As
human beings we are wired with a craving for connection. Humanity has been
created for relationships. As human beings, we are created for a relationship
with God vertically and for relationships with one another horizontally. That
is why the most painful emotion that anyone can experience is loneliness,
because when we are lonely, we are living outside how we have been created and
designed to live.
And
in our culture today, we see the evidence of our craving for connection all
around us. For example, just look at the explosion of social media. Whether it
is Facebook, Twitter, Instagram, Snapchat, Tinder, or a whole host of other
social media sites, these sites strive to satisfy our craving for connection.
Yet,
while we live in a day and an age where we are most
connected technologically with others, we also live in a day and an age where
people are most isolated from others. We see evidence of this reality in
the increase in cases of depression and loneliness. We see evidence of this
reality as people will sit around a meal engaging their mobile devices at the
table instead of those who are seated across from them at the table. We see evidence of this reality with the
proliferation of on-line dating and hook up sites designed to move people past
loneliness and into committed relationships.
Yet,
even though people have hundreds of friends on Facebook, even though people
have hundreds of followers of Twitter and Instagram, even though people have
hundreds responding to their snapchat images, there is an increasing sense of
loneliness and isolation among much of humanity.
But
how can we live in a day and an age where we are most connected technologically
and simultaneously be most isolated from others? How do we overcome the
creeping sense of loneliness and isolation that many are experiencing? Could it
be that we are looking for connection in all the wrong places? Could it be that
the reason we sense a creeping loneliness and isolation is because we are trying
to satisfy our craving for connection from the wrong sources?
But,
if that is that case, then what exactly is true connection and community? And where
can we find true connection and community? Where can we find the types of
relationships that satisfy our craving for connection? And what are the
landmines and roadblocks that keep us from experiencing true connection and
community?
To
answer these questions, we are going to spend this fall in a series
entitled connect. During this series we are going to spend our time together
looking at a letter that is recorded for us in the New Testament of the Bible,
called the book of 1 John. During this series, we are going to discover the components
that make for true connection and community. During this series, we are going
to discover the landmines and roadblocks that keep us from true connection and
community. And as we go through this series, our hope and our prayer is that
God would move by the power of the Holy Spirit in our heads, hearts, and hands,
in a way that moves us to the place where we can experience the connection and
community with God and one another that we were created and designed to
experience.
Now
this week I would like for us to begin where the letter of 1 John begins.
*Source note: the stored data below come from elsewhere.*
- Cu3InS4 (I-42m): r2SCAN shortest Cu–S bond length 2.26 Å, shortest In–S bond length 2.48 Å
- TiRh6Zn5 (Cmmm): r2SCAN CIELAB lightness L* 77, CIELAB a* 1, b* -4, chroma (C*ab) 4
- GdS2 (P2_1/c): HSE06 calculated direct band gap 1.89 eV
- Sc6Ge2SeS3 (C2/m): r2SCAN density of states at the Fermi energy 0.30 per eV per atom
- TlCdCl3 (Pnma): r2SCAN+rVV10 shear modulus 12.3 GPa, Young's modulus of elasticity 32.3 GPa, Poisson's ratio ν 0.32, mass density 5.46 g/cm^3, bulk modulus B 29.5 GPa, universal elastic anisotropy index 0.49 [expt.: TlCdCl3 (phase not stated): density = 5.31 g/cm³]
- Ca4Ag2Au (R-3m): r2SCAN Ca 3d partial density of states at the Fermi level per eV per Ca atom 1.00, Ag 4d partial density of states at the Fermi level per eV per Ag atom 0.027, Au 5d partial density of states at the Fermi level per eV per Au atom 0.037
- antiperovskite Sc3PbB: r2SCAN average Bader charge of Sc 1.51 e, average Bader charge of Pb -2.03 e, average Bader charge of B -2.51 e
- LiTl2AuTe2 (Ibam): r2SCAN+rVV10 average Bader charge of Li 0.88 e, average Bader charge of Tl 0.43 e, average Bader charge of Au -0.26 e, average Bader charge of Te -0.74 e
- BaAu4Zn6 (P-6m2): r2SCAN absorptive part of the interband relative permittivity at 3 eV 5.6, absorptive part of the interband relative permittivity at 5 eV 5.3
- KTl2TbCl6 (P2_1/c): r2SCAN+rVV10 volume 30 Å³ per atom
- Sr2AuGa4Al3 (P-4m2): r2SCAN density of states at the Fermi energy 0.27 per eV per atom
- Sc8CN3S3 (R-3m): r2SCAN average Bader charge of Sc 1.61 e, average Bader charge of C -2.18 e, average Bader charge of N -2.05 e, average Bader charge of S -1.52 e
- Cs2CuBrCl6 (I4/mmm): r2SCAN+rVV10 basal-plane hole effective mass 0.70 m_0, hole effective mass along c 7.1 m_0
- CaCuNpSe3 (Cmcm): r2SCAN electron effective mass along [100] 0.34 m_0, electron effective mass along the c axis 1.1 m_0, me*[010] 1.4 m_0
- Cs2CdGe (Cmcm): r2SCAN number of electrons in occupied 5p states per Cs atom 6.0, occupied Cs 5p band centre relative to the VBM -10.39 eV, number of electrons in occupied 4d states per Cd atom 10, occupied Cd 4d band centre relative to the VBM -8.87 eV, number of electrons in occupied 4s states per Ge atom 1.8, occupied Ge 4s band centre relative to the VBM -7.37 eV
- C18H16FNO (P2_1): r2SCAN+rVV10 electron effective mass 3.30 m_0
- AcSCl (P21/c): r2SCAN+rVV10 C44 18.6 GPa, C55 12.8 GPa, C66 21.3 GPa, C15 5.3 GPa, C25 -0.2 GPa, C35 -1.3 GPa
- In3Sn2Bi (P21/m): r2SCAN reflectance dip wavelength 690 nm, dip reflectance 79 %
- marcasite-type OsP2: r2SCAN electron effective mass 0.75 m_0
- Rb7H5S (Cmcm): r2SCAN+rVV10 hole effective mass along [100] 1.1 m_0
- Ta2NiTe6 (C2/m): r2SCAN+rVV10 Ta quadrupolar coupling constant CQ (absolute value) 569 MHz, highest Ta NQR frequency 121 MHz
- Ra2SbCl (R-3m): r2SCAN+rVV10 shifted to the HSE06 gap ordinary-ray index of refraction at a wavelength of 589 nm 2.92, RI at 589 nm (along c) 3.01
- HfSb (Cmcm): r2SCAN density of states at the Fermi level with spin-orbit coupling 0.58 per eV per atom
- Mg6PdIn5 (Cmmm): r2SCAN R(450 nm) 78 %, R(550 nm) 79 %, R(633 nm) 74 %, R(650 nm) 74 %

DFT results

With HSE06, we obtain for OsVLiGe [F-43m, no. 216] a calculated minimum direct energy gap of 1.553 eV and a hole effective mass mh* harmonically averaged over directions of 0.491 m_e.
Calculations on CdCu2SiO4 [C2/m, no. 12] (in the unit cell of Cu2ZnSiO4) with BEEF-vdW yield a calculated minimum direct energy gap of 1.471 eV.
Calculations on CuAuRb2Se2 [C2/m, no. 12] (in the unit cell of Rb2AuCuTe2) with PBEsol+D3(BJ) yield a calculated minimum direct energy gap of 1.394 eV.
Calculations on Ta4Ba5O15 [P-3m1, no. 164] (under uniaxial strain of -0.8% in the [1-100] direction) with HSE06 yield a calculated minimum direct energy gap of 4.696 eV, an energy relative to the unstrained structure of 0.587 meV atom⁻¹ and a σ (uniaxial, tension positive) of -1.646 GPa.
With SCAN0, we obtain for KCN [Pmmn] a calculated minimum direct energy gap of 8.201 eV.
With HSE06, we obtain for GaInLi2Se4 [I-4, no. 82] a calculated minimum direct energy gap of 2.852 eV.
With LDA, we obtain for TaBi2NaO6 [R3, no. 146] (-3% isotropic strain within the (10-10) plane) a calculated minimum direct energy gap of 3.019 eV.
Calculations on MgLiCsTe2 [I-4m2, no. 119] with QSGW yield a calculated minimum direct energy gap of 4.372 eV.
Calculations on InGaAl2N4 [R3m] with PBE0 yield a calculated minimum direct energy gap of 2.899 eV.
Calculations on Ga3P2As [I-4m2, no. 119] (-1% isotropic strain within the (001) plane) with DD-r2SCANH yield a calculated minimum direct energy gap of 2.260 eV.
Calculations on Fr2CdH4 [I4/mmm] (+5.4% shear strain between [001] and [110]) with PBEsol+SOC yield a calculated minimum direct energy gap of 1.511 eV.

However, before we jump into this letter, I would like for us to spend a few
minutes talking about the author of this letter and the original readers of
this letter. The letter of 1 John was written by a man named John, who was one
of Jesus closest followers.
However,
John was not only one of Jesus closest followers; John was the person who had
perhaps the closest relationship with Jesus while He was on earth. John is referred
to as the disciple Jesus loved. John was Jesus best friend.
Of
all of Jesus followers, it was John who had the closest connection with Jesus.
Of all the disciples, only John was present with Jesus when Jesus died on the
cross. Of all the disciples, it was John who was given the responsibility by
Jesus to look after His mother Mary. John was one of the first disciples to
find the empty tomb. John was one of the first disciples to recognize that
Jesus was raised from the dead.
And
as one of Jesus closest followers, John was one of the Apostles who were
foundational leaders in God’s new movement in history called the church. As
part of God’s new movement called the church, a church was planted by the
Apostle Paul in the city of Ephesus, which is located in modern day Turkey.
This church plant was then led by a man named Timothy. And in the New Testament
of the Bible, we have two letters that were written by Paul to Timothy and the
church at Ephesus, which we know as 1 and 2 Timothy. In these letters, Paul
warned Timothy about the threat of false teachers.
Eventually,
John succeeded Timothy to become the Senior Pastor at the church at Ephesus.
However, the threat of false teachers remained. And because of the threat of
these false teachers and the threat that they presented to the church and its
community and connection to Jesus and one another, John sat down to write, by
the leading and empowerment of the Holy Spirit, this letter that has been
preserved and recorded for us in our Bibles today.